One potential barrier to homeownership that has been noted by some is high closing costs. It is important to note that borrower-paid private MI , the predominant form of MI used in today’s market, requires just a small monthly payment. There is no material upfront cost to borrowers. The facts are clear: private MI facilitates the ability of borrowers to get into a home affordably, with much less cash needed at the closing table than putting 20% down.
Moreover, for over six decades, private MI has served as the first layer of protection for the GSEs and American taxpayers against undue credit risk in the conventional mortgage market.

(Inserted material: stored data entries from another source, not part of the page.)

Simulation summary

MgZr2N3 (Pnma)
functional: r2SCAN, for the best-conducting or the mean polarisation
energy of the lowest plasmon for the best-conducting or the mean polarisation: 2.19 eV

InNiSc (P-62m)
functional: isotropic Eliashberg theory in r2SCAN
superconducting temperature by isotropic Eliashberg theory in r2SCAN: 2.9 K

Mo3ZnSe4 (P1)
functional: r2SCANh
static permittivity: 16.9

TiCuGd2O6 (P21/m)
functional: r2SCAN
lowest optical vibration at Γ: 75 cm⁻¹

magnesium bromide (P42/mnm)
functional: a calculation of effective masses (r2SCAN on HSE06's structure, without spin-orbit coupling)
distance from the electrons' edge to the other spin's: 0.00 eV
electrons' distance to the next band at their edge: 1.79 eV
holes' least distance to the next band, among the states near their edge: 0.28 eV
hole mass in the lightest direction: 1.19 mₑ
hole mass in the heaviest direction: 2.12 mₑ
distance from the holes' edge to the other spin's: 0.00 eV

scandium nickel borocarbide (P4/mmm)
functional: r2SCAN
density: 5.38 g/cm³
energy above competing phases: 94 meV/atom
cohesive energy: 6.00 eV/atom
states at Fermi level: 0.45 per eV per atom

CdSb2I2 (R-3m)
functional: r2SCAN+D4
density: 5.50 g/cm³
energy above competing phases: 41 meV/atom

InNi2O4(100) (Fd-3m)
functional: r2SCAN
surface energy: 1.26 J/m²

Zr5S8 (R-3m)
functional: r2SCAN, from the Fermi surface
mean plasma frequency: 3.66 eV

MgSi5C5 (P3m1)
functional: r2SCAN
energy of formation: -0.23 eV per atom

orthorhombic-I titanium dioxide
functional: HSE06+D3
net moment: 0.00 μB per atom

CsSrAsSe4 (Pnma)
functional: r2SCAN+rVV10
energy above competing phases: -4 meV/atom

Nb5Ni2B5 (Cmcm)
functional: r2SCAN
net moment: 0.00 μB per atom

iridium monoboride (P-6m2)
functional: r2SCAN
ratio of the second-greatest to the greatest of the three principal plasma energies: 1
share of sunlight that a flat surface absorbs: 44 %
transmittance of daylight through a film 10 nm thick: 30 %
plasmonic quality −ε1/ε2 at 633 nm: 0.00
reflectance at 633 nm: 53 %
contrast of the reflectance between polarisations at 633 nm: 25 points

Cu3LiS8 (R-3)
functional: r2SCAN
volume: 16.4 Å³ per atom

Zn4B6O12Se (I-43m), (110) surface
functional: r2SCAN
remark: may be polar
surface energy: 1.45 J/m²

BiDy3Cs4S8 (R-3m)
functional: r2SCAN with the gap of HSE06, with independent particles
film's extinction coefficient k at 193 nm: 1.09
film's refractive index n at 193 nm: 2.09

aluminum metaborate (Pnma)
functional: r2SCAN, of the electrons alone, at long wavelengths
birefringence: 0.059
refractive index: 1.569

MoTiN2 (P63/mmc)
functional: r2SCAN
energy of formation: -1.12 eV per atom

AlAgK2SbAs (C2/m)
functional: r2SCAN
shear modulus: 15 GPa
Young's modulus: 39 GPa

ordered MgSe0.5S0.5 (R-3m), temperature: 300
functional: Boltzmann equation in PET-MAD, on a structure that the potential relaxed and DFT didn't
mean lattice thermal conductivity at 300 K by the Boltzmann equation in a learned potential: 5.10 W/(m K)
lattice thermal conductivity in its best direction at 300 K by the Boltzmann equation in a learned potential: 5.14 W/(m K)
lattice thermal conductivity in its worst direction at 300 K by the Boltzmann equation in a learned potential: 5.07 W/(m K)
ratio of the best direction's lattice thermal conductivity to the worst's at 300 K by the Boltzmann equation in a learned potential: 1.01
mean lattice thermal conductivity with one isotope of each element at 300 K by the Boltzmann equation in a learned potential: 5.24 W/(m K)
mean width of the phonons, as a share of their frequency, at 300 K by the Boltzmann equation in a learned potential: 2.35 %

lanthanum aluminate (I4/mcm)
functional: r2SCAN
net moment: 0.00 μB per atom

Li5B6C6 (P-31m), spin-orbit: if heavy
functional: isotropic Eliashberg theory in r2SCAN
superconducting temperature by isotropic Eliashberg theory: 25.8 K

GaScO3 (R3m)
functional: r2SCAN
bulk modulus: 202 GPa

Private MI attaches to a loan the day it is originated, which means that even before the lender might sell the mortgage into the GSE-backed secondary market, it is protected by private capital and therefore does not directly expose the government. Hence, when it comes to insuring low down payment mortgages, MI serves as a “second pair of eyes” on that risk during the underwriting process to ensure borrowers are placed into sustainable homeownership and simultaneously serves as an additional layer of protection in the mortgage finance system.

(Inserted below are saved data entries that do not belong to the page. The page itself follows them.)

DFT results

Within r2SCAN+rVV10, BaCaS4Si (space group P21/m, no. 11) (remark: elastically unstable) is found to have an elastic constant (C46) of -4.4 GPa.
Within DFT-r2SCAN, CaO8P2Si (space group C2/m, no. 12) is found to have an elastic constant (C46) of -19.8 GPa.
F12Sn5 (space group P21/c, no. 14) was studied in DFT-r2SCAN, where its elastic constant (C11) equals 38.9 GPa, its elastic constant (C12) equals 7.6 GPa, its elastic constant (C13) equals 4.9 GPa, its elastic constant (C22) equals 27.2 GPa, its elastic constant (C23) equals 4.9 GPa and its elastic constant (C33) equals 17.8 GPa.
Within r2SCAN+rVV10, C8H10FeO4 (space group P-1) is found to have an elastic constant (C44) of 12.9 GPa, an elastic constant (C55) of 8.1 GPa, an elastic constant (C66) of 9.5 GPa, an elastic constant (C14) of -0.7 GPa, an elastic constant (C15) of -2.6 GPa and an elastic constant (C16) of -0.1 GPa.
BaNiO8S2 (space group C2/m, no. 12) was studied in r2SCAN+U, where its elastic constant (C44) equals 35.2 GPa, its elastic constant (C55) equals 27.1 GPa, its elastic constant (C66) equals 32.8 GPa, its elastic constant (C15) equals -15.5 GPa, its elastic constant (C25) equals -4.8 GPa and its elastic constant (C35) equals -7.5 GPa.
Within DFT-r2SCAN, Ca3K2O10Si3 (space group C2/c, no. 15) is found to have an elastic constant (C11) of 194 GPa, an elastic constant (C12) of 58.7 GPa, an elastic constant (C13) of 49.0 GPa, an elastic constant (C22) of 130 GPa, an elastic constant (C23) of 40.1 GPa and an elastic constant (C33) of 154 GPa.
H10K4Mg3 (space group I4/mmm, no. 139) was studied in DFT-r2SCAN, where its elastic constant (C11) equals 62.4 GPa, its elastic constant (C12) equals 16.9 GPa, its elastic constant (C13) equals 15.0 GPa, its elastic constant (C33) equals 55.5 GPa, its elastic constant (C44) equals 23.0 GPa and its elastic constant (C66) equals 36.9 GPa.
Within DFT-r2SCAN, Cu5O4(AsO4)2 (space group P-1) is found to have an elastic constant (C11) of 160 GPa, an elastic constant (C12) of 39.2 GPa, an elastic constant (C13) of 62.0 GPa, an elastic constant (C22) of 147 GPa, an elastic constant (C23) of 41.3 GPa and an elastic constant (C33) of 126 GPa.
C12H12N4O3 (space group P-1) was studied in r2SCAN+rVV10, where its elastic constant (C45) equals -6.0 GPa, its elastic constant (C46) equals 6.6 GPa and its elastic constant (C56) equals -4.9 GPa.
MgIr4B3 (space group Pmmm) was studied in DFT-r2SCAN, where its elastic constant (C44) equals 79.4 GPa, its elastic constant (C55) equals 82.1 GPa and its elastic constant (C66) equals 109 GPa.
Within DFT-r2SCAN, AgO2Tl (space group R-3m, no. 166) is found to have an elastic constant (C11) of 128 GPa, an elastic constant (C12) of 74.0 GPa, an elastic constant (C13) of 82.7 GPa, an elastic constant (C33) of 261 GPa, an elastic constant (C44) of 4.8 GPa and an elastic constant (C14) of 2.6 GPa.
Within DFT-r2SCAN, CFe2La2Si2 (space group C2/m, no. 12) is found to have an elastic constant (C11) of 184 GPa, an elastic constant (C12) of 27.2 GPa, an elastic constant (C13) of 31.0 GPa, an elastic constant (C22) of 191 GPa, an elastic constant (C23) of 63.5 GPa and an elastic constant (C33) of 136 GPa.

In 2021, the industry supported nearly $585 billion in mortgage originations, and insured $1.4 trillion of mortgages, including $1.2 trillion of mortgages backed by the GSEs. The industry collectively holds approximately 170% of required capital levels set by the GSEs. Private MI has also proven to be a reliable method for shielding the GSEs from losses, having paid nearly $60 billion in claims since the 2008 financial crisis. This underscores the industry’s important role in the housing finance system, which accounts for 65 years of experience in underwriting and actively managing mortgage credit risk through all market cycles. Further, private MI is the only form of credit enhancement and credit risk transfer (CRT) mechanism that has never left the market and has been there to constantly support homebuyers, lenders, and the GSEs.

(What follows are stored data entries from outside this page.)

Simulation summary

When YWO4 (Cmmm, No. 65) ((010)-plane biaxial strain: +3%) is calculated with LDA, the volume per atom is 13.2 Å3/atom.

Calculated properties

- Mg5Pb in P-62m, (10-10) surface, 14.5 Å film: GGA-PBEsol computed VBM–CBM gap 0.00 eV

DFT results

Compound, Symmetry, Case, Method, Remark, Result, experiment
orthorhombic Zn3CdSTe3, Pmm2, "neutral S on the Te site (S_Te) (next to 1 Cd and 3 Zn), 32-atom cell, from the pure elements", HSE06 hybrid DFT, doubtful: it includes the strain energy of another functional's geometry, formation energy -0.53 eV, -
orthorhombic Nb5Si3 (pentaniobium trisilicide), Fmmm, "Si-site Mg (Mg_Si) (9-fold site), 1 in 12", rMS-RPBEl, -, density of states within about 0.4 eV of the Fermi level 0.379 states/eV per atom, -
orthorhombic BiAgSF2(110) surface, Cmcm, 11.0 Å film, HSE06 hybrid DFT, -, electron affinity 2.94 eV, -
orthorhombic In2Pt8Ni3Fe3, Fmm2, -, r²SCAN+rVV10, -, density of states within about 0.4 eV of the Fermi level 0.546 states/eV per atom; spin polarisation near the Fermi level -46.10 %; largest spin moment on one atom 3.449 μB, -
ZnAg4Ca5, -, "slab model of the (101) surface, about 7 Å thick ({510} on the underlying cubic axes)", HSE06 hybrid DFT, -, density of states within about 0.2 eV of the Fermi level 0.462 states/eV per atom, -
WZrPdSe6, -, "neutral W on the Se site (W_Se) (site 3 of 6) in a sheet, 27-atom cell", r²SCAN+SOC, -, work function 5.29 eV, -
SrZnO2, Pna21, -, HSE06 hybrid DFT, -, calculated band gap 3.70 eV, "SrZnO2 (Pnma): band gap 3.95 eV (nanostructure, optical absorption edge)"
monoclinic Zn2CdO3(010) surface, Cc, 10.1 Å film, r2SCAN meta-GGA, -, ionization energy 5.70 eV, -
rhombohedral AlGa5InAs7, R3m, "neutral missing Ga atom (v_Ga) (site 2 of 5), 42-atom cell", r2SCAN meta-GGA, -, mean outward shift of the defect site's first shell of neighbours -0.145 Å; largest shift of a host atom 0.201 Å, -
hexagonal Al3In2PdY3(10-10) surface, P-62m, 18.5 Å film, HSE06 hybrid DFT, doubtful: it includes the strain energy of another functional's geometry, surface energy 1.24 J/m2, -
Ta2VC2Si, I4mm, "neutral Ta vacancy (5-fold site), 30-atom cell, from the pure elements", r2SCAN meta-GGA, -, formation energy 4.65 eV, -
L12 Rh3Ti, -, "Ti-site Re (Re_Ti), 1 in 8", r2SCAN meta-GGA, -, density of states within about 0.4 eV of the Fermi level 0.707 states/eV per atom, -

The GSEs’ recently released Equitable Housing Finance Plans outline proposals to provide affordable housing solutions and increase minority homeownership, most notably through the expanded use of special purposes credit programs (SPCPs). We welcome FHFA’s emphasis on transparency announced as part of its “pilot transparency framework,” and we encourage FHFA to finalize the “New Products and Activities” rulemaking to ensure fully robust transparency, vetting, and oversight of pilots and other new activities at the GSEs. A transparent and objective approval process is paramount to ensure that new pilots and programs truly serve borrowers, facilitate broad buy-in and feedback from market participants, and do not increase risk in the housing market.
As policymakers and industry work to address longstanding inequities in the mortgage markets, it is critical that consistent transparency be hard-wired into the housing finance system. Collaboration between regulatory agencies, the GSEs, market participants, and consumer advocates is important to monitor origination trends, analyze the credit box and mortgage market, and develop strategies and products to expand access to affordable and sustainable homeownership.